One last thing. I mentioned above that some cookie doughs like to do their own thing in the oven and emerge each with it's own random shape. If that happens and you want to "pretty" them up a bit, there's a simple little trick to coerce them into "bake shop" appearance. As soon as they are done baking, just take a metal spatula and gently push them into a nice round shape.
I made yet another batch of these wonderful oatmeal raisin cookies last night, as we have a hungry herd arriving later today. Our daughter and her family are (as I write) winging their way across the Atlantic, on their final journey back home. They've been living in London for the past 7 years and, though we've had the blessing of visiting them frequently over those years, we're beyond thrilled to have them back on U.S. soil!

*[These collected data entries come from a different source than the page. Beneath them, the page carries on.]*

Calculated properties

* SiCl3* on Si-terminated IrSi(011) (setting with b < a < c): r2SCAN+rVV10//rev-vdW-DF2 (remark: the same calculation in rev-vdW-DF2 missed its lab check; some starts fell apart, so it may be short-lived) formation energy taking HCl(g), SiH4(g) and H2(g) as reference states -4.22 eV
* interstitial fluorine in amorphous indium gallium oxide (In:Ga = 1:1), at a site where it rests at charge -1 as a fluoride ion, with F bonded to Ga at 1.99 Å, Ga at 2.07 Å, Fermi level at the conduction band minimum, against ½F2: HISS (remark: a learned potential made the glass; not checked against measurements; one site in one model) defect formation energy, q = -1 -3.74 eV
* CH3C(O)O* on Ir(211): r2SCAN+rVV10//rev-vdW-DF2 (remark: the same calculation in rev-vdW-DF2 missed its lab check) formation energy taking CH4(g), H2O(g) and H2(g) as reference states 0.77 eV
* SiCl2I adsorbed on the Si-terminated NbSi2(10-12) surface: RPBE//rev-vdW-DF2 (remark: the same calculation in rev-vdW-DF2 missed its lab check) formation energy (gas-phase reference states: HCl, SiH4, HI, H2) -2.23 eV
* Al(CH3CH(CH2)CH3)2Cp adsorbed on Al-terminated Al3Ta(110): rev-vdW-DF2 (remark: this method missed its lab check; some starts fell apart, so it may be short-lived) energy of formation from gaseous Al(CH3CH(CH2)CH3)2Cp -1.10 eV, formation energy E_f with respect to solid aluminum and gaseous CH4 and H2 9.79 eV
* CH3CHCHC surface species on an WSi2(112) slab (tetragonal, Si-terminated): RPBE//rev-vdW-DF2 (remark: the same calculation in rev-vdW-DF2 missed its lab check) formation energy with CH4(g) and H2(g) as reference states 4.28 eV
* interstitial F in amorphous InGaZnO4, at a site where it rests at charge -1 as a fluoride ion, with F bonded to In at 2.12 Å, In at 2.12 Å, Fermi level at the conduction band minimum, against ½F2: HISS (remark: a learned potential made the glass; not checked against measurements; one site in one model) defect formation energy, q = -1 -4.26 eV
* CoCl adsorbed on the Al/Co-terminated CoAl(110) surface: rev-vdW-DF2 (remark: this method missed its lab check; the program warned about an electronic state) formation energy E_f with respect to solid cobalt and gaseous HCl and H2 -0.55 eV
* CF2C(O)CHC(CF3)O adsorbed on Ru(0001): optB88-vdW//rev-vdW-DF2 (remark: the same calculation in rev-vdW-DF2 missed its lab check) formation energy (gas-phase reference states: H2O, CH4, HF, H2) 7.32 eV
* OH adsorbed on Mo(110) already carrying 6.2 Br adatoms per square nanometre, 1.12 nm² cell: r2SCAN+rVV10//rev-vdW-DF2 (remark: the same calculation in rev-vdW-DF2 missed its lab check on clean surfaces) formation energy with H2O(g) and H2(g) as reference states -1.30 eV, adsorption energy difference from the bare surface (positive if weaker) 0.26 eV
* single Ti vacancy in amorphous Ti47N33O20, mean over sites: r2SCAN (remark: not checked against measurements; a learned potential made the glass; sites were chosen for an easy hop of the host's atom) vacancy formation energy with μ_Ti = E_bulk(Ti) 2.36 eV
* interstitial O in amorphous In-Ga oxide (In:Ga = 3:1), at a site where it rests at charge 0 as a peroxide ion, with O bonded to Ga at 2.07 Å, In at 2.25 Å, In at 2.61 Å, and O bonded to In at 2.05 Å, In at 2.19 Å, Fermi level at the conduction band minimum, against ½O2: DD-PBE0 (remark: a learned potential made the glass; not checked against measurements, and a related check on crystals missed; one site in one model) defect formation energy, q = 0 1.04 eV, defect formation energy, q = -2 -0.62 eV
* interstitial H near the interface of HfO2/SiO2 on Si(110), 0.1 Å into the amorphous SiO2 from interface 3, the second interface of SiO2 with HfO2, bonded to 1 O at charge +1, bonded to 2 Hf at charge -1, Fermi level at the VBM of Si, against H2 molecules: r2SCAN (remark: one site in one model; not checked against measurements) formation energy (q = +1) 0.33 eV, formation energy (q = 0) 2.33 eV, formation energy (q = -1) 1.82 eV
* an interstitial O2 molecule in amorphous In-Ga-Zn oxide (In:Ga:Zn = 2:1:3), mean over sites beside voids, Fermi level at the conduction band minimum, against O2 gas: DD-PBE0 (remark: a learned potential made the glass; not checked against measurements, and a related check on crystals missed; without dispersion) defect formation energy, q = 0 1.66 eV, defect formation energy, q = -1 0.57 eV, defect formation energy, q = -2 -0.41 eV
* Mo(HCl)(NH)Cl2 adsorbed on Mo/N-terminated β-Mo2N(001): optB88-vdW//rev-vdW-DF2 (remark: the same calculation in rev-vdW-DF2 missed its lab check; some starts fell apart, so it may be short-lived) energy of formation from Mo(s), HCl(g), NH3(g) and H2(g) -3.92 eV
* C2 adsorbed on the Ni/Si-terminated NiSi(111) surface: rev-vdW-DF2 (remark: this method missed its lab check) formation energy with CH4(g) and H2(g) as reference states 3.58 eV
* CH3NCH adsorbate on γ-phase TiAl(110) with Al termination: optB88-vdW//rev-vdW-DF2 (remark: the same calculation in rev-vdW-DF2 missed its lab check) formation energy taking CH4(g), NH3(g) and H2(g) as reference states 1.62 eV
* single Ta vacancy in amorphous TaC, mean over sites: PBEsol on r2SCAN geometries (remark: not checked against measurements; a learned potential made the glass; sites were chosen for an easy hop of the host's atom) vacancy formation energy with μ_Ta = E_bulk(Ta) 3.52 eV
* SiBrN(CH3)2 on Si-terminated hexagonal MoSi2(10-11): RPBE//rev-vdW-DF2 (remark: the same calculation in rev-vdW-DF2 missed its lab check) formation energy referenced to gas-phase CH4, NH3, SiH4, HBr and H2 0.91 eV
* BO adsorbed at the Ni-terminated (100) face of δ-Ni2Si, with axes b < a < c: rev-vdW-DF2 (remark: this method missed its lab check) formation energy taking BH3(g), H2O(g) and H2(g) as reference states -2.12 eV
* SiN(C(CH3)(NCH3))(CH3) surface species on cobalt (0001): RPBE//rev-vdW-DF2 (remark: the same calculation in rev-vdW-DF2 missed its lab check) formation energy (gas-phase reference states: CH4, NH3, SiH4, H2) 4.72 eV
* near-interface O vacancy in Al2O3/Ge(001), 1.4 Å into the amorphous Al2O3 from interface 1, the upper (001) face of Ge against Al2O3, at a site bonded to 1 Al + 1 Ge, Fermi level at the VBM of Ge, against O2 molecules: HISS (remark: one site in one model; includes a wider rearrangement of the stack; the carrier is trapped on other atoms nearby; not checked against measurements) formation energy (q = +1) 2.61 eV
* Cl_O in amorphous In-Ga-Zn-O (In:Ga:Zn = 2:2:1), at an O site originally bonded to In at 2.21 Å, In at 2.23 Å, In at 2.29 Å, In at 2.44 Å, Fermi level at the conduction band minimum, against ½Cl2 and ½O2: r2SCAN (remark: a learned potential made the glass; not checked against measurements; one site in one model) defect formation energy, q = +1 0.95 eV
* RhI* on Rh(111): rev-vdW-DF2 (remark: this method missed its lab check) formation energy E_f with respect to solid rhodium and gaseous HI and H2 -0.76 eV
* incorporated water (one molecule, as H2O or two hydroxyls) in amorphous In-Ga-Zn-O with [In]:[Ga]:[Zn] = 1:4:1, at a site beside a void where it rests at charge 0 as two hydroxyls, with O bonded to Ga at 2.01 Å, In at 2.11 Å, and O bonded to Ga at 1.93 Å, In at 2.33 Å, Fermi level at the conduction band minimum, against water vapour: DD-PBE0 (remark: a learned potential made the glass; not checked against measurements, and a related check on crystals missed; without dispersion; one site in one model) defect formation energy, q = 0 -0.58 eV
* CH3C(CH3)CH3 adsorbed on Ru/Si-terminated CsCl-type RuSi(110): rev-vdW-DF2 (remark: this method missed its lab check) formation energy with CH4(g) and H2(g) as reference states 2.31 eV
* interstitial chlorine in amorphous gallium zinc oxide (Ga:Zn = 5:1), at a site where it rests at charge -1 as a chloride ion, with Cl bonded to Ga at 2.30 Å, Zn at 2.33 Å, Zn at 2.81 Å, Fermi level at the conduction band minimum, against ½Cl2: HISS (remark: a learned potential made the glass; not checked against measurements; one site in one model; includes a lasting rearrangement of the glass) defect formation energy, q = -1 -1.42 eV
* Pt(CH3)2(CO)* on Si-terminated PtSi(011) (setting with b < a < c): optB88-vdW//rev-vdW-DF2 (remark: the same calculation in rev-vdW-DF2 missed its lab check; some starts fell apart, so it may be short-lived) energy of formation from Pt(s), CH4(g), H2O(g) and H2(g) 2.75 eV
* atomic H adsorbed on Co/Si-terminated CoSi(100) precovered with 20.5 Co per nm², 1.17 nm² cell: RPBE//rev-vdW-DF2 (remark: the same calculation in rev-vdW-DF2 missed its lab check on clean surfaces) energy of formation from H2(g) -0.45 eV, adsorption energy difference from the bare surface (positive if weaker) -0.33 eV
* N_O in amorphous In-Ga-Zn-O (In:Ga:Zn = 3:2:1), at an O site originally bonded to Ga at 1.88 Å, Ga at 1.89 Å, In at 2.25 Å, In at 2.29 Å, Fermi level at the conduction band minimum, against ½N2 and ½O2: r2SCAN (remark: a learned potential made the glass; not checked against measurements, and a related check on crystals missed; one site in one model) defect formation energy, q = +1 5.37 eV, defect formation energy, q = -1 4.14 eV
* N vacancy near the interface of a SiO2 layer on top of Si3N4, 6.2 Å into the amorphous Si3N4 from interface 2, at a site bonded to 3 Si, Fermi level at the VBM of amorphous Si3N4, against N2 molecules: HISS (remark: one site in one model; not checked against measurements) formation energy (q = +2) 1.06 eV, formation energy (q = 0) 4.31 eV, formation energy (q = -1) 7.70 eV, formation energy (q = -2) 11.58 eV, formation energy (q = -3) 15.51 eV
* near-interface N vacancy in Si2N2O/Si(001), 2.6 Å into the amorphous Si2N2O from interface 2, at a site bonded to 3 Si, Fermi level at the VBM of Si, against N2 molecules: HSE06 (remark: one site in one model; the defect moves or rebonds away from this site; not checked against measurements) formation energy (q = +1) 2.55 eV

- 1 cup soft butter I use salted
- 1 cup light brown sugar
- 1 cup white sugar
- 2 eggs
- 1 tablespoon vanilla extract
- 1 ½ cup all purpose flour
- 1 teaspoon salt
- 1 teaspoon baking soda
- 1 tablespoon cinnamon
- 3 cups old fashioned rolled oats
- ½ cup shredded coconut
- 8- ounces toffee bits
- 1 cup golden raisins
Preheat oven to 350˚F. Line two sheet pans with parchment paper for easy clean up.
Cream butter and sugars, add eggs and vanilla and beat well.
Add flour, salt, baking soda and cinnamon and mix well. Add oats, raisins, coconut and toffee bits. Mix until all ingredients are incorporated.
Use a cookie scoop (or a tablespoon) to scoop dough onto cookie sheets. Bake at 350°F. Bake for 10 minutes. Sprinkle with flaky sea salt. Remove to wire rack. Cool completely, then store in an airtight container.